If you want to join another person you need to do another join, which will one more set of columns to the resulting data.
Not sure about that. I know my approach isn’t right but I’ll leave some notes for other readers who encounter a similar situation:
This query gives me two rows per book, one with the joined author and one with the joined illustrator and only one set of Person columns.
SELECT b.*, p.*
FROM books b
LEFT JOIN people p ON p.id = b.author_id OR p.id = b.illustrator_id;
b.id
b.title
b.type
b.author_id
b.illustrator_id
p.id
p.name
1
War and Art
hardcover
1
2
1
Leo Wolfe
1
War and Art
hardcover
1
2
2
Maria Chen
2
Ocean Tales
paperback
2
4
2
Maria Chen
2
Ocean Tales
paperback
2
4
4
David Singh
All the data is right there. We don’t get a guaranteed order for the joined rows but can still match the IDs from the result set.
This kind of processing is similar to Ecto preloads with separate queries (no join), but without using a separate SELECT * FROM person WHERE person.id IN (1, 2, 3, ...) query.
This is a tradeoff between:
the cost of duplicate data transferred for Book entities
the cost of looking up a bunch of specific IDs (Ecto preload w/o join, using separate pass)
the cost of joining the same table twice
In my case, it turned out that the query above (one join) is less efficient than two joins. This means that here, the standard Ecto preload with two joins is ideal:
from(b in Book,
join: a in assoc(b, :author),
join: i in assoc(b, :illustrator),
preload: [author: a, illustrator: i]
)
|> Repo.all()
Your mileage may vary! EXPLAIN ANALYZE is your friend.

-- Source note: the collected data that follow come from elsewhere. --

Relaxed structures: amorphous Lu0.6P0.4O1.9 on 4H-SiC

The learned potential PET-MAD made the insulator by melting and quenching. DFT then relaxed each cell, the stacks only partly.

A periodic stack with two interfaces, and hydrogen caps where the channel is cut (C120H24Lu19O73P13Si120), relaxed in r2SCAN:
369
Lattice="9.2284 5.328 0 -9.2284 5.328 0 0 0 43.8174" pbc="T T T"
Si 1.572 2.657 0.035
Si -1.478 7.973 0.013
Si 0.001 10.621 0.04
Si 0.019 5.336 0.074
C -3.067 1.772 0.62
C 0.025 1.763 0.634
C -1.536 4.435 0.594
C 1.551 4.424 0.618
C 4.635 4.448 0.619
C -4.635 4.467 0.575
C -6.102 7.13 0.621
C -3.03 7.105 0.619
C 3.078 7.093 0.576
C -1.558 9.743 0.629
C 1.562 9.737 0.612
C 0.004 7.086 0.739
Si 0.001 1.778 2.51
Si 3.092 1.784 2.501
Si -1.54 4.442 2.496
Si 1.544 4.438 2.507
Si 4.62 4.446 2.489
Si 7.679 4.437 2.504
Si -4.621 4.45 2.477
Si -3.067 7.109 2.499
Si 3.076 7.107 2.48
Si 6.151 7.103 2.489
Si 1.547 9.758 2.505
Si 0.001 7.108 2.561
C -1.538 0.888 3.142
C 1.538 0.888 3.142
C -6.152 3.552 3.142
C -3.076 3.552 3.142
C 0 3.552 3.142
C 3.076 3.552 3.142
C 6.152 3.552 3.142
C -4.614 6.216 3.142
C -1.538 6.216 3.142
C 1.538 6.216 3.142
C 4.614 6.216 3.142
C 0 8.88 3.142
Si -1.538 0.888 5.036
Si 1.538 0.888 5.036
Si -6.152 3.552 5.036
Si -3.076 3.552 5.036
Si 0 3.552 5.036
Si 3.076 3.552 5.036
Si 6.152 3.552 5.036
Si -4.614 6.216 5.036
Si -1.538 6.216 5.036
Si 1.538 6.216 5.036
Si 4.614 6.216 5.036
Si 0 8.88 5.036
C -3.076 1.776 5.666
C 0 1.776 5.666
C 3.076 1.776 5.666
C -7.69 4.44 5.666
C -4.614 4.44 5.666
C -1.538 4.44 5.666
C 1.538 4.44 5.666
C 4.614 4.44 5.666
C 7.69 4.44 5.666
C -3.076 7.104 5.666
C 0 7.104 5.666
C 3.076 7.104 5.666
Si -3.076 1.776 7.554
Si 0 1.776 7.554
Si 3.076 1.776 7.554
Si -7.69 4.44 7.554
Si -4.614 4.44 7.554
Si -1.538 4.44 7.554
Si 1.538 4.44 7.554
Si 4.614 4.44 7.554
Si 7.69 4.44 7.554
Si -3.076 7.104 7.554
Si 0 7.104 7.554
Si 3.076 7.104 7.554
C 0 0 8.178
C -4.614 2.664 8.178
C -1.538 2.664 8.178
C 1.538 2.664 8.178
C 4.614 2.664 8.178
C -6.152 5.328 8.178
C -3.076 5.328 8.178
C 0 5.328 8.178
C 3.076 5.328 8.178
C 6.152 5.328 8.178
C -1.538 7.992 8.178
C 1.538 7.992 8.178
Si 0 0 10.071
Si -4.614 2.664 10.071
Si -1.538 2.664 10.071
Si 1.538 2.664 10.071
Si 4.614 2.664 10.071
Si -6.152 5.328 10.071
Si -3.076 5.328 10.071
Si 0 5.328 10.071
Si 3.076 5.328 10.071
Si 6.152 5.328 10.071
Si -1.538 7.992 10.071
Si 1.538 7.992 10.071
C -3.076 1.776 10.702
C 0 1.776 10.702
C 3.076 1.776 10.702
C -7.69 4.44 10.702
C -4.614 4.44 10.702
C -1.538 4.44 10.702
C 1.538 4.44 10.702
C 4.614 4.44 10.702
C 7.69 4.44 10.702
C -3.076 7.104 10.702
C 0 7.104 10.702
C 3.076 7.104 10.702
H -3.076 1.776 11.772
H 0 1.776 11.772
H 3.076 1.776 11.772
H -7.69 4.44 11.772
H -4.614 4.44 11.772
H -1.538 4.44 11.772
H 1.538 4.44 11.772
H 4.614 4.44 11.772
H 7.69 4.44 11.772
H -3.076 7.104 11.772
H 0 7.104 11.772
H 3.076 7.104 11.772
H -3.076 1.776 15.632
H 0 1.776 15.632
H 3.076 1.776 15.632
H -7.69 4.44 15.632
H -4.614 4.44 15.632
H -1.538 4.44 15.632
H 1.538 4.44 15.632
H 4.614 4.44 15.632
H 7.69 4.44 15.632
H -3.076 7.104 15.632
H 0 7.104 15.632
H 3.076 7.104 15.632
C -3.076 1.776 16.702
C 0 1.776 16.702
C 3.076 1.776 16.702
C -7.69 4.44 16.702
C -4.614 4.44 16.702
C -1.538 4.44 16.702
C 1.538 4.44 16.702
C 4.614 4.44 16.702
C 7.69 4.44 16.702
C -3.076 7.104 16.702
C 0 7.104 16.702
C 3.076 7.104 16.702
Si 0 0 17.333
Si -4.614 2.664 17.333
Si -1.538 2.664 17.333
Si 1.538 2.664 17.333
Si 4.614 2.664 17.333
Si -6.152 5.328 17.333
Si -3.076 5.328 17.333
Si 0 5.328 17.333
Si 3.076 5.328 17.333
Si 6.152 5.328 17.333
Si -1.538 7.992 17.333
Si 1.538 7.992 17.333
C 0 0 19.227
C -4.614 2.664 19.227
C -1.538 2.664 19.227
C 1.538 2.664 19.227
C 4.614 2.664 19.227
C -6.152 5.328 19.227
C -3.076 5.328 19.227
C 0 5.328 19.227
C 3.076 5.328 19.227
C 6.152 5.328 19.227
C -1.538 7.992 19.227
C 1.538 7.992 19.227
Si -3.076 1.776 19.85
Si 0 1.776 19.85
Si 3.076 1.776 19.85
Si -7.69 4.44 19.85
Si -4.614 4.44 19.85
Si -1.538 4.44 19.85
Si 1.538 4.44 19.85
Si 4.614 4.44 19.85
Si 7.69 4.44 19.85
Si -3.076 7.104 19.85
Si 0 7.104 19.85
Si 3.076 7.104 19.85
C -3.076 1.776 21.738
C 0 1.776 21.738
C 3.076 1.776 21.738
C -7.69 4.44 21.738
C -4.614 4.44 21.738
C -1.538 4.44 21.738
C 1.538 4.44 21.738
C 4.614 4.44 21.738
C 7.69 4.44 21.738
C -3.076 7.104 21.738
C 0 7.104 21.738
C 3.076 7.104 21.738
Si -1.538 0.888 22.369
Si 1.538 0.888 22.369
Si -6.152 3.552 22.369
Si -3.076 3.552 22.369
Si 0 3.552 22.369
Si 3.076 3.552 22.369
Si 6.152 3.552 22.369
Si -4.614 6.216 22.369
Si -1.538 6.216 22.369
Si 1.538 6.216 22.369
Si 4.614 6.216 22.369
Si 0 8.88 22.369
C -1.538 0.888 24.262
C 1.538 0.888 24.262
C -6.152 3.552 24.262
C -3.076 3.552 24.262
C 0 3.552 24.262
C 3.076 3.552 24.262
C 6.152 3.552 24.262
C -4.614 6.216 24.262
C -1.538 6.216 24.262
C 1.538 6.216 24.262
C 4.614 6.216 24.262
C 0 8.88 24.262
Si -3.082 7.102 24.835
Si -0.006 1.773 24.893
Si -7.683 4.441 24.929
Si -4.609 4.435 24.887
Si -1.534 4.428 24.878
Si 1.533 4.434 24.9
Si 4.605 4.445 24.902
Si 7.682 4.448 24.863
Si -6.15 7.102 24.892
Si 0.005 7.101 24.86
Si 3.076 7.108 24.939
Si 6.135 7.111 24.93
C -1.532 4.42 26.723
C -3.091 7.106 26.709
C -0.03 1.758 26.771
C 1.513 4.431 26.791
C 4.584 4.447 26.77
C -4.599 4.455 26.754
C 7.66 4.455 26.784
C -6.148 7.1 26.78
C -0.007 7.109 26.772
C -7.682 4.447 26.865
C 3.048 7.113 26.878
C 6.106 7.121 26.856
Si -1.566 7.99 27.047
Si 1.517 2.635 27.327
Si -1.554 2.676 27.433
Si 4.625 2.674 27.409
Si -6.093 5.34 27.406
Si -3.029 5.336 27.36
Si -0.046 5.314 27.402
Si 9.206 5.327 27.448
Si -4.658 2.734 27.48
Si 3.049 5.3 27.461
Si 6.084 5.325 27.459
Si 1.496 7.996 27.518
O -2.872 5.42 28.918
O 1.502 2.409 28.955
O -0.099 5.42 29.006
O -4.463 7.987 28.982
O -1.546 2.691 29.059
O 2.979 5.207 29.09
O -5.85 5.302 29.075
O 6.049 5.282 29.076
O 9.047 5.254 29.057
O -4.824 3.038 29.17
O 1.323 7.936 29.152
P -5.189 4.285 30.114
Lu 4.457 4.085 30.444
Lu -1.712 4.495 30.416
P 1.432 2.607 30.472
Lu 1.393 6.037 30.469
Lu 7.452 6.25 30.473
Lu 0.757 9.531 30.724
O 0.638 3.845 30.849
O -4.013 4.677 30.975
O 0.781 1.362 31.143
O 2.803 2.751 31.081
O -6.335 4.085 31.107
O -1.879 2.721 31.727
O 3.182 5.621 31.72
O 5.643 5.571 31.657
O -1.077 9.936 31.656
O -0.688 5.823 31.836
O 0.773 7.687 31.965
O 4.54 7.697 32.195
P 4.433 6.239 32.432
O 5.108 3.193 32.479
P -0.196 6.85 32.878
O -5.531 6.495 33.123
Lu 1.409 2.188 33.245
P -1.824 2.711 33.315
Lu -4.928 4.216 33.339
Lu 6.883 4.424 33.339
O -1.326 7.64 33.526
P 4.297 2.505 33.606
O -2.054 1.262 33.733
O -0.394 3.151 33.678
O -2.859 3.712 33.819
O 4.5 5.712 33.86
O 3.039 3.336 34.045
O 0.589 6.232 34.05
O 0.781 0.545 34.313
O 2.979 8.088 34.331
O -3.965 7.735 34.798
Lu 2.659 6.024 35.12
O -0.992 9.62 35.096
O -5.174 5.078 35.319
P -0.015 0.068 35.535
Lu -0.621 7.402 35.933
Lu 2.886 8.902 36.222
O -0.602 1.129 36.445
O 1.036 10.039 36.466
Lu -4.707 6.672 36.581
O 1.304 7.379 36.56
O 3.792 6.892 36.719
O 1.948 4.861 36.889
O 3.639 3.08 37.375
O -0.884 5.811 37.398
O -1.682 8.377 37.516
O -2.269 3.776 37.658
O 6.146 5.112 37.699
O -4.773 3.779 37.826
Lu 5.685 7.208 37.841
P 2.353 3.733 37.857
O 1.228 2.731 38.007
O -3.284 6.16 38.003
O -6.199 5.744 38.095
Lu 0.77 0.694 38.2
P -2.047 5.182 38.16
P 7.013 4.116 38.433
Lu 2.183 6.663 38.514
P -5.673 4.475 38.842
O 2.314 8.935 39.029
O 8.237 4.851 39.104
O 2.594 4.504 39.199
O 4.194 6.561 39.362
O -3.075 8.832 39.614
O -2.445 1.943 39.687
O -1.95 5.224 39.723
O -4.819 4.823 40.061
O 1.06 1.066 40.355
O 3.377 2.024 40.369
O 0.729 7.177 40.362
Lu -3.638 6.775 40.465
Lu 4.384 4.797 40.587
Lu -3.047 3.546 40.877
Lu 7.923 6.041 40.953
P 2.245 1.497 41.208
P 0.39 7.166 41.808
O 6.182 5.35 42.1
O -6.44 5.653 42.139
O -1.497 2.612 42.177
O 1.683 2.586 42.191
O -4.527 2.738 42.158
O 3.125 5.275 42.16
O -3.087 5.429 42.151
O -1.078 7.801 42.17
O -4.252 8.105 42.156
O 0.166 5.643 42.263
O -0.007 10.452 42.296
Si -4.603 2.68 43.739
Si 3.104 5.317 43.747
Si 6.15 5.341 43.733
Si -4.519 8.036 43.741
Si -1.522 2.652 43.797
Si -6.183 5.384 43.785
Si -3.079 5.359 43.764
Si 1.506 7.942 43.806

A periodic stack with two interfaces, and hydrogen caps where the channel is cut (C120H24Lu19O73P13Si120), relaxed in r2SCAN:
369
Lattice="9.2284 5.328 0 -9.2284 5.328 0 0 0 44.1086" pbc="T T T"
Si 6.192 5.356 0.004
Si -4.594 7.99 -0.001
Si -0.006 0.017 0.139
Si 1.519 2.664 0.107
Si -6.207 5.371 0.156
C -3.081 1.805 0.607
C 7.701 4.447 0.641
C -4.634 4.46 0.556
C -1.52 4.472 0.584
C 1.544 4.452 0.571
C 4.632 4.454 0.595
C -3.06 7.118 0.637
C 0.017 7.138 0.618
C 3.082 7.086 0.558
C -0.031 1.803 0.669
C 3.076 1.81 0.677
C -7.7 4.452 0.702
Si -3.079 1.781 2.5
Si -0.013 1.784 2.542
Si -4.617 4.441 2.501
Si -1.533 4.448 2.489
Si 1.54 4.445 2.499
Si 4.617 4.445 2.496
Si -3.068 7.105 2.509
Si 0 7.109 2.499
Si 3.081 7.093 2.481
Si -1.537 9.764 2.524
Si 3.081 1.784 2.55
Si 1.534 9.763 2.559
C -1.538 0.888 3.142
C 1.538 0.888 3.142
C -6.152 3.552 3.142
C -3.076 3.552 3.142
C 0 3.552 3.142
C 3.076 3.552 3.142
C 6.152 3.552 3.142
C -4.614 6.216 3.142
C -1.538 6.216 3.142
C 1.538 6.216 3.142
C 4.614 6.216 3.142
C 0 8.88 3.142
Si -1.538 0.888 5.036
Si 1.538 0.888 5.036
Si -6.152 3.552 5.036
Si -3.076 3.552 5.036
Si 0 3.552 5.036
Si 3.076 3.552 5.036
Si 6.152 3.552 5.036
Si -4.614 6.216 5.036
Si -1.538 6.216 5.036
Si 1.538 6.216 5.036
Si 4.614 6.216 5.036
Si 0 8.88 5.036
C -3.076 1.776 5.666
C 0 1.776 5.666
C 3.076 1.776 5.666
C -7.69 4.44 5.666
C -4.614 4.44 5.666
C -1.538 4.44 5.666
C 1.538 4.44 5.666
C 4.614 4.44 5.666
C 7.69 4.44 5.666
C -3.076 7.104 5.666
C 0 7.104 5.666
C 3.076 7.104 5.666
Si -3.076 1.776 7.554
Si 0 1.776 7.554
Si 3.076 1.776 7.554
Si -7.69 4.44 7.554
Si -4.614 4.44 7.554
Si -1.538 4.44 7.554
Si 1.538 4.44 7.554
Si 4.614 4.44 7.554
Si 7.69 4.44 7.554
Si -3.076 7.104 7.554
Si 0 7.104 7.554
Si 3.076 7.104 7.554
C 0 0 8.178
C -4.614 2.664 8.178
C -1.538 2.664 8.178
C 1.538 2.664 8.178
C 4.614 2.664 8.178
C -6.152 5.328 8.178
C -3.076 5.328 8.178
C 0 5.328 8.178
C 3.076 5.328 8.178
C 6.152 5.328 8.178
C -1.538 7.992 8.178
C 1.538 7.992 8.178
Si 0 0 10.071
Si -4.614 2.664 10.071
Si -1.538 2.664 10.071
Si 1.538 2.664 10.071
Si 4.614 2.664 10.071
Si -6.152 5.328 10.071
Si -3.076 5.328 10.071
Si 0 5.328 10.071
Si 3.076 5.328 10.071
Si 6.152 5.328 10.071
Si -1.538 7.992 10.071
Si 1.538 7.992 10.071
C -3.076 1.776 10.702
C 0 1.776 10.702
C 3.076 1.776 10.702
C -7.69 4.44 10.702
C -4.614 4.44 10.702
C -1.538 4.44 10.702
C 1.538 4.44 10.702
C 4.614 4.44 10.702
C 7.69 4.44 10.702
C -3.076 7.104 10.702
C 0 7.104 10.702
C 3.076 7.104 10.702
H -3.076 1.776 11.772
H 0 1.776 11.772
H 3.076 1.776 11.772
H -7.69 4.44 11.772
H -4.614 4.44 11.772
H -1.538 4.44 11.772
H 1.538 4.44 11.772
H 4.614 4.44 11.772
H 7.69 4.44 11.772
H -3.076 7.104 11.772
H 0 7.104 11.772
H 3.076 7.104 11.772
H -3.076 1.776 15.632
H 0 1.776 15.632
H 3.076 1.776 15.632
H -7.69 4.44 15.632
H -4.614 4.44 15.632
H -1.538 4.44 15.632
H 1.538 4.44 15.632
H 4.614 4.44 15.632
H 7.69 4.44 15.632
H -3.076 7.104 15.632
H 0 7.104 15.632
H 3.076 7.104 15.632
C -3.076 1.776 16.702
C 0 1.776 16.702
C 3.076 1.776 16.702
C -7.69 4.44 16.702
C -4.614 4.44 16.702
C -1.538 4.44 16.702
C 1.538 4.44 16.702
C 4.614 4.44 16.702
C 7.69 4.44 16.702
C -3.076 7.104 16.702
C 0 7.104 16.702
C 3.076 7.104 16.702
Si 0 0 17.333
Si -4.614 2.664 17.333
Si -1.538 2.664 17.333
Si 1.538 2.664 17.333
Si 4.614 2.664 17.333
Si -6.152 5.328 17.333
Si -3.076 5.328 17.333
Si 0 5.328 17.333
Si 3.076 5.328 17.333
Si 6.152 5.328 17.333
Si -1.538 7.992 17.333
Si 1.538 7.992 17.333
C 0 0 19.227
C -4.614 2.664 19.227
C -1.538 2.664 19.227
C 1.538 2.664 19.227
C 4.614 2.664 19.227
C -6.152 5.328 19.227
C -3.076 5.328 19.227
C 0 5.328 19.227
C 3.076 5.328 19.227
C 6.152 5.328 19.227
C -1.538 7.992 19.227
C 1.538 7.992 19.227
Si -3.076 1.776 19.85
Si 0 1.776 19.85
Si 3.076 1.776 19.85
Si -7.69 4.44 19.85
Si -4.614 4.44 19.85
Si -1.538 4.44 19.85
Si 1.538 4.44 19.85
Si 4.614 4.44 19.85
Si 7.69 4.44 19.85
Si -3.076 7.104 19.85
Si 0 7.104 19.85
Si 3.076 7.104 19.85
C -3.076 1.776 21.738
C 0 1.776 21.738
C 3.076 1.776 21.738
C -7.69 4.44 21.738
C -4.614 4.44 21.738
C -1.538 4.44 21.738
C 1.538 4.44 21.738
C 4.614 4.44 21.738
C 7.69 4.44 21.738
C -3.076 7.104 21.738
C 0 7.104 21.738
C 3.076 7.104 21.738
Si -1.538 0.888 22.368
Si 1.538 0.888 22.368
Si -6.152 3.552 22.368
Si -3.076 3.552 22.368
Si 0 3.552 22.368
Si 3.076 3.552 22.368
Si 6.152 3.552 22.368
Si -4.614 6.216 22.368
Si -1.538 6.216 22.368
Si 1.538 6.216 22.368
Si 4.614 6.216 22.368
Si 0 8.88 22.368
C -1.538 0.888 24.262
C 1.538 0.888 24.262
C -6.152 3.552 24.262
C -3.076 3.552 24.262
C 0 3.552 24.262
C 3.076 3.552 24.262
C 6.152 3.552 24.262
C -4.614 6.216 24.262
C -1.538 6.216 24.262
C 1.538 6.216 24.262
C 4.614 6.216 24.262
C 0 8.88 24.262
Si -0.003 1.776 24.895
Si -4.617 4.44 24.866
Si -1.537 4.43 24.896
Si 1.536 4.43 24.904
Si 4.617 4.443 24.898
Si -6.154 7.096 24.881
Si -3.071 7.107 24.902
Si 0.003 7.103 24.929
Si 3.072 7.099 24.887
Si 6.161 7.093 24.89
Si -1.549 9.759 24.915
Si 1.538 9.762 24.87
C -4.627 4.428 26.723
C 1.526 9.747 26.742
C -0.007 1.757 26.775
C -1.544 4.416 26.786
C 1.532 4.402 26.795
C 4.612 4.437 26.783
C -6.156 7.067 26.768
C -3.069 7.097 26.8
C 3.07 7.086 26.764
C 6.17 7.071 26.765
C -1.565 9.732 26.826
C 0.015 7.09 26.904
Si -6.165 5.285 27.328
Si 4.628 7.967 27.335
Si -1.541 2.632 27.438
Si 1.537 2.607 27.416
Si 4.597 2.654 27.361
Si -3.097 5.301 27.357
Si -0.001 5.269 27.418
Si 3.067 5.319 27.432
Si 6.133 5.322 27.438
Si 1.589 8.002 27.396
Si -0.018 10.629 27.376
Si -1.552 7.972 27.534
O -4.56 2.684 28.905
O 4.507 2.648 28.989
O -6.275 5.142 29.031
O -3.159 5.28 28.98
O 3.038 5.279 29.029
O -0.007 10.601 28.976
O 1.579 2.47 29.058
O -1.524 2.596 29.09
O -0.06 5.117 29.06
O 6.076 5.337 29.12
O 1.755 8.231 29.115
O -1.621 7.915 29.202
P -6.776 4.003 29.99
Lu -0.012 1.545 30.285
Lu -3.315 3.504 30.326
Lu 3.051 3.658 30.3
Lu -3.394 6.949 30.287
P 0.037 5.098 30.617
P 6.176 5.463 30.681
O -5.636 3.654 30.924
O -7.83 4.531 30.993
O 1.065 4.076 31.067
O 7.601 5.046 31.09
O 0.342 6.511 31.055
Lu -0.474 8.5 31.055
O -1.33 4.657 31.18
O 5.989 6.866 31.194
O 5.128 4.49 31.285
O -3.715 5.223 31.635
O -5.288 7.458 31.677
O -2.29 7.649 32.093
O 0.634 1.442 32.347
Lu -5.663 5.394 32.437
Lu 5.13 3.081 33.148
Lu -2.193 5.65 33.071
O 0.281 7.686 33.448
P 0.633 1.008 33.8
O -5.162 3.805 33.837
O -0.039 5.187 33.767
O 2.392 6.209 33.85
O -4.14 6.437 33.967
O -0.096 10.324 34.014
P 0.899 6.376 34.053
O -2.593 3.744 34.238
O -7.087 6.063 34.19
O -0.007 2.027 34.712
O 3.697 3.319 34.849
P -4.012 3.482 34.798
O 5.065 7.377 35.283
Lu -0.098 8.734 35.347
O -2.231 8.146 35.381
Lu -0.581 3.802 35.636
O 0.799 6.728 35.578
Lu -5.465 6.337 35.653
O 1.491 4.08 35.934
O -1.699 5.748 35.87
Lu 3.067 6.976 35.925
O -4.242 4.447 36.001
P 2.971 3.847 36.119
P -2.33 6.999 36.4
O 3.628 5.115 36.652
O 1.58 8.655 36.785
O -3.67 6.719 37.038
O 3.176 2.66 37.094
O -6.521 5.343 37.53
O -1.596 3.372 37.613
O -1.387 7.602 37.586
O 3.759 8.386 37.863
O 0.458 1.917 38.004
P 2.43 9.202 37.961
Lu -3.812 4.53 38.192
P -0.776 2.51 38.681
Lu 2.56 1.819 38.981
P -1.621 7.59 39.182
O -1.731 1.479 39.316
O 1.829 8.973 39.328
O -3.091 7.648 39.493
O -5.045 5.699 39.562
O -0.952 6.303 39.71
O -0.274 3.463 39.778
O -0.881 8.763 39.778
O -3.231 3.749 40.142
O 2.265 6.068 40.221
O 2.976 3.622 40.259
O 1.385 0.872 40.515
O 4.709 5.376 40.474
P 3.221 5.031 40.776
Lu 0.802 7.54 40.762
Lu 6.174 7.027 41.017
Lu -1.337 4.585 41.165
Lu 6.033 3.541 41.304
Lu -4.756 4.684 41.331
P 1.401 0.929 41.977
O -4.573 2.701 42.384
O -1.605 2.731 42.42
O 3.092 5.114 42.368
O -3.069 5.359 42.439
O 0.076 5.523 42.423
O -1.562 8.064 42.444
O 1.461 2.367 42.544
O 6.342 5.372 42.488
O -6.505 5.537 42.542
O -4.574 7.936 42.498
O 1.612 8.205 42.497
O 0.198 0.16 42.566
Si 3.096 5.298 44.024
Si 0.025 5.398 44.044
Si 4.607 7.984 44.027
Si -1.558 2.696 44.063
Si -3.058 5.373 44.086
Si -1.522 8.003 44.061
Si 1.55 8.024 44.09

While this is generally true I doubt there’s many cases if at all where joining distinct data as separate rows over joining as separate columns will yield a performance boost. That’s something I’d only start touching as one of the later options once a query in question was proven to be a hotspot. Foreign keys on primary keys of other tables are hella fast, because the primary key is the the primary way to look up information on that table. It’s afaik always indexed and basically the first thing any db engine will make sure is fast.